* [tarantool-patches] [PATCH v2] replication: fix assertion with duplicated connect to same master
@ 2018-09-11 7:11 Olga Arkhangelskaia
2018-09-17 15:05 ` Vladimir Davydov
0 siblings, 1 reply; 3+ messages in thread
From: Olga Arkhangelskaia @ 2018-09-11 7:11 UTC (permalink / raw)
To: tarantool-patches; +Cc: Olga Arkhangelskaia
In case of duplicated connection to the same master we are not able
to check it at the very beginning due to quorum option. So we allow such
configuration to proceed till it is obvious. If it the initial
configuration - replica won't start and in case of configuration change
we will be notified about duplicated replication source.
---
https://github.com/tarantool/tarantool/issues/3610
https://github.com/tarantool/tarantool/tree/OKriw/gh-3610-assert_fail_when_connect_master_twice-1.10
v1:
Changes in v2:
- changed completely, now we let duplicated params to proceed
- stop the applier at the moment when replica has the same hash that other one
- changed test
src/box/box.cc | 4 ++-
src/box/replication.cc | 21 +++++++++++++--
test/replication/duplicate_connection.result | 37 ++++++++++++++++++++++++++
test/replication/duplicate_connection.test.lua | 16 +++++++++++
4 files changed, 75 insertions(+), 3 deletions(-)
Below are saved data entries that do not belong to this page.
{"compound": "polar o-HfO2 with 3.12% of the cations replaced by Mg and 1.56% of the O sites left vacant as compensation", "system": "stress-free, single Hf31MgO63 special quasirandom structure, collective polarization reversal through the Pbcm intermediate with oxygen crossing the cation planes", "method": "PBEsol", "remark": "the same calculation in r2SCAN+rVV10 missed its lab check; real films switch at far lower fields", "intrinsic coercive field from the path's steepest slope (forward) [MV/cm]": 17.6, "intrinsic coercive field from the path's steepest slope (backward) [MV/cm]": 17.6}
{"compound": "polar orthorhombic (Pca21) ZrO2 with Si on 3.12% of the cation sites", "system": "stress-free, one quasi-random Zr31SiO64 cell, uniform polarization reversal through the tetragonal structure", "method": "r2SCAN", "remark": "the same calculation in r2SCAN+rVV10 missed its lab check; real films switch at far lower fields", "intrinsic coercive field from the path's steepest slope (forward) [MV/cm]": 5.8, "intrinsic coercive field from the path's steepest slope (backward) [MV/cm]": 5.8}
{"compound": "w-Al0.75Sc0.25N with Zn at 12.5% of the metal sites and charge-balancing vacancies at 4.17% of the N sites", "system": "zero stress, one Al30Sc12Zn6N46 SQS supercell, coherent switching path through the planar layered-hexagonal structure", "method": "LDA", "remark": "the same calculation in r2SCAN+rVV10 missed its lab check; real films switch at far lower fields", "intrinsic coercive field from the path's steepest slope (forward) [MV/cm]": 9.2, "intrinsic coercive field from the path's steepest slope (backward) [MV/cm]": 8.6}
{"compound": "tin-doped ZrO2 in the polar Pca2_1 phase, Sn on 25% of cation sites", "system": "stress-free, single Zr24Sn8O64 special quasirandom structure, collective polarization reversal through the Pbcm intermediate with oxygen crossing the cation planes", "method": "r2SCAN", "remark": "the same calculation in r2SCAN+rVV10 missed its lab check; real films switch at far lower fields", "intrinsic coercive field from the path's steepest slope (forward) [MV/cm]": 14.2, "intrinsic coercive field from the path's steepest slope (backward) [MV/cm]": 13.9}
{"compound": "polar o-Hf0.5Zr0.5O2 with 6.25% of the cations replaced by Gd and 1.56% of the O sites left vacant as compensation", "system": "(001) layer under equibiaxial strain of 0%, one Hf15Zr15Gd2O63 special quasi-random cell, domain-wall-free switching with interchange of spacer and polar sublayers", "method": "LDA", "remark": "the same calculation in r2SCAN+rVV10 missed its lab check; real films switch at far lower fields", "intrinsic coercive field from the path's steepest slope (forward) [MV/cm]": 10.1, "intrinsic coercive field from the path's steepest slope (backward) [MV/cm]": 6.5}
{"compound": "wurtzite ZnO with Mg on 4.17% of the cation sites", "system": "stress-free, one quasi-random Zn46Mg2O48 cell, uniform polarization reversal through the layered hexagonal structure", "method": "LDA", "remark": "the same calculation in r2SCAN+rVV10 missed its lab check; real films switch at far lower fields", "intrinsic coercive field from the path's steepest slope (forward) [MV/cm]": 19.5, "intrinsic coercive field from the path's steepest slope (backward) [MV/cm]": 19.4}
{"compound": "w-Al0.67Sc0.33N:Ga with Ga at 16.7% of cation sites", "system": "(0001) film, +1% biaxial strain, Al24Sc16Ga8N48 SQS cell, homogeneous polarization switching via the h-BN-like structure", "method": "PBEsol", "remark": "the same calculation in r2SCAN+rVV10 missed its lab check; real films switch at far lower fields", "intrinsic coercive field from the path's steepest slope (forward) [MV/cm]": 17.2, "intrinsic coercive field from the path's steepest slope (backward) [MV/cm]": 17.1}
{"compound": "polar orthorhombic (Pca21) ZrO2 with Sr on 3.12% of the cation sites and compensating vacancies on 1.56% of the O sites", "system": "(001) film at +2% biaxial strain, one quasi-random Zr31SrO63 cell, uniform polarization reversal with the polar and spacer layers swapping roles", "method": "r2SCAN", "remark": "the same calculation in r2SCAN+rVV10 missed its lab check; real films switch at far lower fields", "intrinsic coercive field from the path's steepest slope (forward) [MV/cm]": 21.5, "intrinsic coercive field from the path's steepest slope (backward) [MV/cm]": 15.7}
{"compound": "Ca-Si co-doped wurtzite GaN with 25% Ca and 25% Si on the cation sites", "system": "zero stress, one Ga24Ca12Si12N48 SQS supercell, coherent switching path through the planar layered-hexagonal structure", "method": "r2SCAN", "remark": "the same calculation in r2SCAN+rVV10 missed its lab check; real films switch at far lower fields", "intrinsic coercive field from the path's steepest slope (forward) [MV/cm]": 37.5, "intrinsic coercive field from the path's steepest slope (backward) [MV/cm]": 50.0}
{"compound": "wurtzite GaN with B on 16.7% of the cation sites", "system": "(0001) film at +1% biaxial strain, one quasi-random Ga40B8N48 cell, uniform polarization reversal through the layered hexagonal structure", "method": "r2SCAN+rVV10", "remark": "this method missed its lab check; real films switch at far lower fields", "intrinsic coercive field from the path's steepest slope (forward) [MV/cm]": 36.5, "intrinsic coercive field from the path's steepest slope (backward) [MV/cm]": 35.3}
{"compound": "wurtzite AlN with Lu on 33.3% of the cation sites", "system": "(0001) film at +3% biaxial strain, one quasi-random Al32Lu16N48 cell, uniform polarization reversal through the layered hexagonal structure", "method": "r2SCAN", "remark": "the same calculation in r2SCAN+rVV10 missed its lab check; real films switch at far lower fields", "intrinsic coercive field from the path's steepest slope (forward) [MV/cm]": 17.6, "intrinsic coercive field from the path's steepest slope (backward) [MV/cm]": 17.7}
{"compound": "Zn-Zr co-doped wurtzite AlN with 16.7% Zn and 16.7% Zr on the cation sites", "system": "zero stress, one Al32Zn8Zr8N48 SQS supercell, coherent switching path through the planar layered-hexagonal structure", "method": "r2SCAN+rVV10", "remark": "this method missed its lab check; real films switch at far lower fields", "intrinsic coercive field from the path's steepest slope (forward) [MV/cm]": 21.0, "intrinsic coercive field from the path's steepest slope (backward) [MV/cm]": 20.5}
{"compound": "polar o-Hf0.5Zr0.5O2 with 6.25% of the cations replaced by Ca and 3.12% of the O sites left vacant as compensation", "system": "stress-free, single Hf15Zr15Ca2O62 special quasirandom structure, collective polarization reversal through the Pbcm intermediate with oxygen crossing the cation planes", "method": "PBEsol", "remark": "the same calculation in r2SCAN+rVV10 missed its lab check; real films switch at far lower fields", "intrinsic coercive field from the path's steepest slope (forward) [MV/cm]": 18.1, "intrinsic coercive field from the path's steepest slope (backward) [MV/cm]": 18.1}
{"compound": "polar orthorhombic (Pca21) ZrO2 with La on 6.25% of the cation sites and Ta on 6.25% of the cation sites", "system": "stress-free, one quasi-random Zr28La2Ta2O64 cell, uniform polarization reversal through the tetragonal structure", "method": "PBEsol", "remark": "the same calculation in r2SCAN+rVV10 missed its lab check; probably an upper bound; real films switch at far lower fields", "intrinsic coercive field from the path's steepest slope (forward) [MV/cm]": 9.0, "intrinsic coercive field from the path's steepest slope (backward) [MV/cm]": 7.9}
{"compound": "Pca2_1 Hf0.5Zr0.5O2:(Al,Ge) with 6.25% Al and 3.12% Ge on the cation sublattice and 1.56% charge-compensating V_O on the O sublattice", "system": "stress-free, single Zr15Hf14Al2GeO63 special quasirandom structure, collective polarization reversal through the Pbcm intermediate with oxygen crossing the cation planes", "method": "PBEsol", "remark": "the same calculation in r2SCAN+rVV10 missed its lab check; real films switch at far lower fields", "intrinsic coercive field from the path's steepest slope (forward) [MV/cm]": 18.2, "intrinsic coercive field from the path's steepest slope (backward) [MV/cm]": 16.0}
{"compound": "w-AlN:Yb with Yb at 33.3% of cation sites", "system": "zero stress, one Al32Yb16N48 SQS supercell, coherent switching path through the planar layered-hexagonal structure", "method": "PBEsol", "remark": "the same calculation in r2SCAN+rVV10 missed its lab check; real films switch at far lower fields", "intrinsic coercive field from the path's steepest slope (forward) [MV/cm]": 16.6, "intrinsic coercive field from the path's steepest slope (backward) [MV/cm]": 16.7}
{"compound": "polar orthorhombic (Pca21) Hf0.5Zr0.5O2 with Ca on 3.12% of the cation sites and compensating vacancies on 1.56% of the O sites", "system": "(001) film at -2% biaxial strain, one quasi-random Zr16Hf15CaO63 cell, uniform polarization reversal with the polar and spacer layers swapping roles", "method": "r2SCAN+rVV10", "remark": "this method missed its lab check; real films switch at far lower fields", "intrinsic coercive field from the path's steepest slope (forward) [MV/cm]": 10.8, "intrinsic coercive field from the path's steepest slope (backward) [MV/cm]": 10.3}
{"compound": "polar o-HfO2 with 6.25% of the cations replaced by Al and 1.56% of the O sites left vacant as compensation", "system": "(001) thin film, in-plane biaxial strain 0%, one Hf30Al2O63 quasirandom supercell, homogeneous ferroelectric switching along the Pbcm path in which O²⁻ penetrates the cation planes", "method": "LDA", "remark": "the same calculation in r2SCAN+rVV10 missed its lab check; real films switch at far lower fields", "intrinsic coercive field from the path's steepest slope (forward) [MV/cm]": 20.5, "intrinsic coercive field from the path's steepest slope (backward) [MV/cm]": 16.8}
{"compound": "polar orthorhombic (Pca21) ZrO2 with La on 3.12% of the cation sites and F on 1.56% of the anion sites", "system": "σ = 0, Zr31LaO63F SQS (one configuration), homogeneous P reversal through P4_2/nmc", "method": "r2SCAN+rVV10", "remark": "this method missed its lab check; real films switch at far lower fields", "intrinsic coercive field from the path's steepest slope (forward) [MV/cm]": 9.8, "intrinsic coercive field from the path's steepest slope (backward) [MV/cm]": 10.0}
{"compound": "w-Al0.75Sc0.25N:In with In at 4.17% of cation sites", "system": "zero stress, one Al34Sc12In2N48 SQS supercell, coherent switching path through the planar layered-hexagonal structure", "method": "r2SCAN", "remark": "the same calculation in r2SCAN+rVV10 missed its lab check; real films switch at far lower fields", "intrinsic coercive field from the path's steepest slope (forward) [MV/cm]": 20.7, "intrinsic coercive field from the path's steepest slope (backward) [MV/cm]": 19.7}
{"compound": "polar o-Hf0.5Zr0.5O2 with 6.25% of the cations replaced by Er and 1.56% of the O sites left vacant as compensation", "system": "stress-free, single Hf15Zr15Er2O63 special quasirandom structure, collective polarization reversal through the Pbcm intermediate with oxygen crossing the cation planes", "method": "r2SCAN+rVV10", "remark": "this method missed its lab check; real films switch at far lower fields", "intrinsic coercive field from the path's steepest slope (forward) [MV/cm]": 17.4, "intrinsic coercive field from the path's steepest slope (backward) [MV/cm]": 15.8}
{"compound": "Pca2_1 Hf0.5Zr0.5O2:(Gd,Sc) with 3.12% Gd and 3.12% Sc on the cation sublattice and 1.56% charge-compensating V_O on the O sublattice", "system": "σ = 0, one Hf15Zr15GdScO63 SQS supercell, coherent polarization reversal with polar/spacer layer exchange", "method": "r2SCAN", "remark": "the same calculation in r2SCAN+rVV10 missed its lab check; another path to the same state is lower; real films switch at far lower fields", "intrinsic coercive field from the path's steepest slope (forward) [MV/cm]": 13.9, "intrinsic coercive field from the path's steepest slope (backward) [MV/cm]": 11.6}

create mode 100644 test/replication/duplicate_connection.result
create mode 100644 test/replication/duplicate_connection.test.lua
diff --git a/src/box/box.cc b/src/box/box.cc
index f25146d01..d3aeb5de0 100644
--- a/src/box/box.cc
+++ b/src/box/box.cc
@@ -667,8 +667,10 @@ box_sync_replication(bool connect_quorum)
diag_raise();
auto guard = make_scoped_guard([=]{
- for (int i = 0; i < count; i++)
+ for (int i = 0; i < count; i++) {
+ applier_stop(appliers[i]);
applier_delete(appliers[i]); /* doesn't affect diag */
+ }
});
replicaset_connect(appliers, count, connect_quorum);
diff --git a/src/box/replication.cc b/src/box/replication.cc
index 5755ad45e..d6b65e0a1 100644
--- a/src/box/replication.cc
+++ b/src/box/replication.cc
@@ -261,6 +261,21 @@ replica_on_applier_sync(struct replica *replica)
replicaset_check_quorum();
}
+static void
+replica_on_applier_off(struct replica *replica)
+{
+ switch (replica->applier_sync_state) {
+ case APPLIER_CONNECTED:
+ replica_on_applier_sync(replica);
+ break;
+ case APPLIER_DISCONNECTED:
+ break;
+ default:
+ unreachable();
+ }
+
+}
+
static void
replica_on_applier_connect(struct replica *replica)
{
@@ -396,9 +411,10 @@ replica_on_applier_state_f(struct trigger *trigger, void *event)
/*
* Connection to self, duplicate connection
* to the same master, or the applier fiber
- * has been cancelled. Assume synced.
+ * has been cancelled. In case of duplicated connection
+ * will be left in this state, otherwise assume synced.
*/
- replica_on_applier_sync(replica);
+ replica_on_applier_off(replica);
break;
case APPLIER_STOPPED:
/* Unrecoverable error. */
@@ -427,6 +443,7 @@ replicaset_update(struct applier **appliers, int count)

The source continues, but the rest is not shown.